To a job shop, bidding on an unusual job with a quote that is too high or too low is an occupational hazard. Bid too high and you won’t get the work. Bid too low and you will lose money. Perhaps the worst scenario is to submit a bid that you thought was too high, only to get the job anyway. When that happens, the shop owner is left with a sinking feeling that his seemingly high quote actually wasn’t anywhere near high enough.
The perils can be enough to drive a job shop to avoid weird jobs altogether. Of course, many job shops are too small or hungry to get away with this. G&G Precision says the fact that it’s obliged to take on some weird jobs now and again is perfectly OK. G&G, subject of a story in the February issue of our magazine, does not mind that it sometimes makes a small profit instead of a healthy one on some of the more unusual jobs the shop bids on, because the shop sees a variety of additional sources of value. The chance to build a relationship with the customer is an obvious one. However, G&G also wants to build something with employees by demonstrating the kind of work the employees will get to continue to work on if they remain with the shop and are able to thrive there.
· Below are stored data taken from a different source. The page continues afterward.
They can include metastable forms and reference structures, such as a clean host or a free molecule. Learned potentials proposed many of the starting structures, and made any amorphous part.

A periodic cell (AuGa31O48, atomic moments summing to 1.9 μB), relaxed in r2SCAN:
80
Lattice="-4.9855 -8.6352 0 -9.971 0 0 -4.9855 -2.8784 -8.9624" pbc="T T T"
Ga -14.953 -8.637 -8.673
Ga -9.98 -8.598 -8.694
Ga -12.426 -4.327 -8.694
Ga -7.503 -4.349 -8.695
O -8.886 -9.922 -7.887
O -9.206 -7.048 -7.851
O -11.47 -5.772 -7.853
O -14.118 -4.613 -7.885
O -9.23 -4.45 -7.851
O -6.904 -2.738 -7.888
O -14.005 -10.067 -7.84
O -11.7 -8.77 -7.841
O -16.665 -8.738 -7.842
O -14.189 -7.101 -7.84
O -6.492 -5.752 -7.844
O -11.712 -2.749 -7.842
Ga -12.454 -7.2 -7.019
Ga -7.477 -7.189 -7.019
Ga -9.973 -2.884 -7.019
Au -4.984 -2.88 -7.022
Ga -12.502 -10.06 -6.433
Ga -17.41 -10.044 -6.435
Ga -14.944 -5.803 -6.433
Ga -9.969 -5.759 -6.435
O -15.695 -10.204 -5.597
O -13.228 -8.498 -5.595
O -8.234 -8.5 -5.598
O -15.939 -7.211 -5.596
O -10.949 -7.192 -5.602
O -13.21 -5.892 -5.597
O -8.236 -5.891 -5.604
O -10.722 -4.195 -5.604
O -8.462 -2.885 -5.597
O -10.809 -10.156 -5.507
O -5.741 -4.288 -5.511
O -13.358 -2.83 -5.51
Ga -14.954 -8.637 -4.764
Ga -9.963 -8.61 -4.762
Ga -12.443 -4.336 -4.762
Ga -7.501 -4.328 -4.761
Ga -12.465 -7.198 -4.186
Ga -7.473 -7.2 -4.187
Ga -9.968 -2.876 -4.187
Ga -4.984 -2.878 -4.167
O -6.493 -8.636 -3.358
O -14.197 -7.326 -3.357
O -9.212 -7.318 -3.366
O -11.7 -5.63 -3.366
O -8.994 -4.322 -3.367
O -3.996 -4.315 -3.359
O -6.721 -3.016 -3.357
O -9.215 -1.308 -3.357
O -4.233 -1.305 -3.356
O -11.491 -8.623 -3.341
O -6.726 -5.643 -3.343
O -11.689 -3.005 -3.343
Ga -9.969 -5.758 -2.54
Ga -4.977 -5.759 -2.543
Ga -7.48 -1.445 -2.543
Ga -2.492 -1.434 -2.543
Ga -9.977 -8.636 -1.953
Ga -12.457 -4.313 -1.954
Ga -7.473 -4.327 -1.954
Ga -14.955 -8.636 -1.937
O -8.248 -8.767 -1.152
O -13.434 -5.744 -1.151
O -8.226 -2.766 -1.153
O -13.22 -8.768 -1.109
O -10.723 -7.067 -1.127
O -5.739 -7.071 -1.109
O -8.46 -5.759 -1.128
O -10.722 -4.454 -1.129
O -5.737 -4.446 -1.13
O -3.252 -2.753 -1.129
O -10.949 -1.44 -1.109
O -5.962 -1.445 -1.128
Ga -12.453 -7.18 -0.318
Ga -7.495 -7.199 -0.318
Ga -9.958 -2.898 -0.317
Ga -4.984 -2.881 -0.302

A periodic cell (AuGa31O48, charge +2), relaxed in r2SCAN:
80
Lattice="-4.9855 -8.6352 0 -9.971 0 0 -4.9855 -2.8784 -8.9624" pbc="T T T"
Ga -14.955 -8.635 -8.685
Ga -10 -8.604 -8.699
Ga -7.489 -4.361 -8.701
Ga -12.421 -4.306 -8.7
O -13.972 -10.088 -7.86
O -16.704 -8.756 -7.862
O -14.189 -7.055 -7.861
O -9.222 -7.067 -7.851
O -11.479 -5.749 -7.854
O -9.207 -4.453 -7.851
O -9 -10.045 -7.825
O -11.715 -8.78 -7.843
O -6.476 -5.756 -7.843
O -14.167 -4.453 -7.824
O -6.739 -2.774 -7.829
O -11.718 -2.731 -7.84
Ga -12.442 -7.187 -7.027
Ga -7.493 -7.182 -7.025
Ga -9.972 -2.9 -7.026
Au -4.984 -2.88 -6.853
Ga -17.366 -10.016 -6.44
Ga -12.554 -10.034 -6.44
Ga -14.946 -5.856 -6.439
Ga -9.969 -5.758 -6.434
O -15.682 -10.203 -5.606
O -10.779 -10.199 -5.576
O -13.236 -8.483 -5.605
O -8.234 -8.511 -5.611
O -15.947 -7.222 -5.604
O -10.949 -7.199 -5.609
O -13.22 -5.884 -5.611
O -8.231 -5.886 -5.608
O -10.73 -4.19 -5.609
O -5.717 -4.233 -5.572
O -8.453 -2.88 -5.61
O -13.42 -2.833 -5.568
Ga -9.939 -8.586 -4.755
Ga -12.434 -4.368 -4.753
Ga -7.534 -4.319 -4.752
Ga -14.955 -8.636 -4.748
Ga -12.462 -7.209 -4.188
Ga -7.465 -7.19 -4.187
Ga -9.979 -2.87 -4.187
Ga -4.979 -2.88 -3.991
O -11.467 -8.654 -3.391
O -6.495 -8.63 -3.356
O -14.192 -7.329 -3.355
O -9.197 -7.321 -3.358
O -11.71 -5.642 -3.357
O -6.712 -5.608 -3.387
O -9 -4.305 -3.358
O -3.996 -4.343 -3.359
O -11.725 -3.01 -3.388
O -6.741 -3.001 -3.361
O -9.219 -1.309 -3.356
O -4.211 -1.293 -3.36
Ga -9.968 -5.756 -2.549
Ga -4.992 -5.78 -2.535
Ga -7.49 -1.42 -2.535
Ga -2.468 -1.438 -2.536
Ga -14.955 -8.635 -1.941
Ga -9.95 -8.633 -1.939
Ga -12.468 -4.336 -1.939
Ga -7.489 -4.304 -1.94
O -13.217 -8.758 -1.114
O -8.215 -8.769 -1.108
O -10.709 -7.072 -1.132
O -5.748 -7.071 -1.114
O -13.454 -5.771 -1.105
O -8.464 -5.741 -1.133
O -10.735 -4.464 -1.133
O -5.745 -4.441 -1.142
O -3.252 -2.761 -1.14
O -8.239 -2.732 -1.109
O -10.945 -1.445 -1.115
O -5.955 -1.439 -1.14
Ga -12.432 -7.196 -0.339
Ga -7.493 -7.17 -0.339
Ga -9.985 -2.906 -0.34
Ga -4.984 -2.88 -0.3

A periodic cell (AuGa31O48, charge -2), relaxed in r2SCAN:
80
Lattice="-4.9855 -8.6352 0 -9.971 0 0 -4.9855 -2.8784 -8.9624" pbc="T T T"
Ga -14.946 -8.636 -8.658
Ga -9.979 -8.589 -8.665
Ga -7.504 -4.359 -8.667
Ga -12.407 -4.327 -8.663
O -14.044 -10.037 -7.811
O -8.772 -9.744 -7.847
O -11.702 -8.761 -7.832
O -16.608 -8.719 -7.81
O -14.188 -7.152 -7.811
O -9.185 -7.025 -7.838
O -11.451 -5.796 -7.839
O -6.489 -5.762 -7.833
O -14.013 -4.786 -7.845
O -9.252 -4.449 -7.838
O -11.696 -2.746 -7.831
O -7.102 -2.738 -7.846
Au -4.978 -2.867 -7.729
Ga -12.473 -7.204 -6.997
Ga -7.453 -7.209 -6.999
Ga -9.961 -2.861 -6.998
Ga -17.481 -10.096 -6.395
Ga -12.416 -10.1 -6.395
Ga -9.962 -5.759 -6.427
Ga -14.947 -5.711 -6.396
O -15.717 -10.202 -5.568
O -13.209 -8.523 -5.568
O -8.209 -8.484 -5.559
O -15.916 -7.188 -5.568
O -10.939 -7.188 -5.588
O -13.199 -5.916 -5.559
O -8.235 -5.891 -5.59
O -10.714 -4.2 -5.589
O -8.481 -2.877 -5.558
O -10.789 -10.124 -5.478
O -5.77 -4.292 -5.48
O -13.327 -2.857 -5.474
Ga -14.947 -8.637 -4.758
Ga -9.963 -8.627 -4.76
Ga -12.446 -4.324 -4.76
Ga -7.478 -4.326 -4.761
Ga -4.977 -2.88 -4.381
Ga -12.462 -7.201 -4.172
Ga -7.462 -7.204 -4.173
Ga -9.962 -2.871 -4.172
O -9.21 -7.315 -3.358
O -11.686 -5.629 -3.358
O -8.989 -4.329 -3.358
O -3.993 -4.301 -3.356
O -6.698 -3.019 -3.353
O -4.238 -1.316 -3.354
O -11.494 -8.606 -3.304
O -6.483 -8.638 -3.336
O -14.194 -7.329 -3.336
O -6.732 -5.66 -3.306
O -11.66 -3.007 -3.303
O -9.209 -1.304 -3.333
Ga -4.964 -5.739 -2.551
Ga -9.961 -5.759 -2.523
Ga -7.46 -1.461 -2.547
Ga -2.506 -1.439 -2.55
Ga -9.979 -8.648 -1.959
Ga -12.453 -4.3 -1.96
Ga -7.454 -4.331 -1.959
Ga -14.949 -8.636 -1.881
O -8.254 -8.769 -1.17
O -13.422 -5.733 -1.169
O -8.212 -2.777 -1.169
O -13.182 -8.757 -1.105
O -10.718 -7.068 -1.121
O -5.759 -7.048 -1.108
O -8.453 -5.761 -1.12
O -10.715 -4.453 -1.121
O -5.726 -4.445 -1.111
O -3.25 -2.75 -1.11
O -10.95 -1.471 -1.105
O -5.957 -1.45 -1.108
Ga -7.523 -7.212 -0.274
Ga -12.438 -7.145 -0.275
Ga -9.925 -2.919 -0.274
Ga -4.978 -2.881 -0.287

A periodic cell (AuGa31O48, charge -1, atomic moments summing to 1 μB), relaxed in r2SCAN:
80
Lattice="-4.9855 -8.6352 0 -9.971 0 0 -4.9855 -2.8784 -8.9624" pbc="T T T"
Ga -14.973 -8.62 -8.666
Ga -9.984 -8.607 -8.688
Ga -12.399 -4.329 -8.696
Ga -7.517 -4.34 -8.682
O -8.849 -9.9 -7.9
O -11.462 -5.789 -7.853
O -14.05 -4.675 -7.891
O -7.092 -2.717 -7.878
O -14.065 -10.02 -7.821
O -11.704 -8.764 -7.842
O -16.669 -8.736 -7.832
O -14.19 -7.107 -7.832
O -9.201 -7.053 -7.85
O -6.491 -5.751 -7.845
O -9.257 -4.456 -7.848
O -11.707 -2.753 -7.838
Au -4.993 -2.898 -7.24
Ga -12.459 -7.204 -7.014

Another shop I visited a while back referred to this as “cool factor.” Seeking out jobs with high cool factor—whether because of the challenge of the part or because of some level of coolness associated with the part’s end use—represented an important way to keep the attention and imagination of shop personnel engaged at a high level.
Certainly there is no point in underbidding for the sake of cool. However, the customer and contractor for a machined part actually are both customers. From the job shop’s perspective, there are multiple reasons to look at the parts that are out for bid as if the shop is “shopping” for the kind of work the shop would like to have in-house.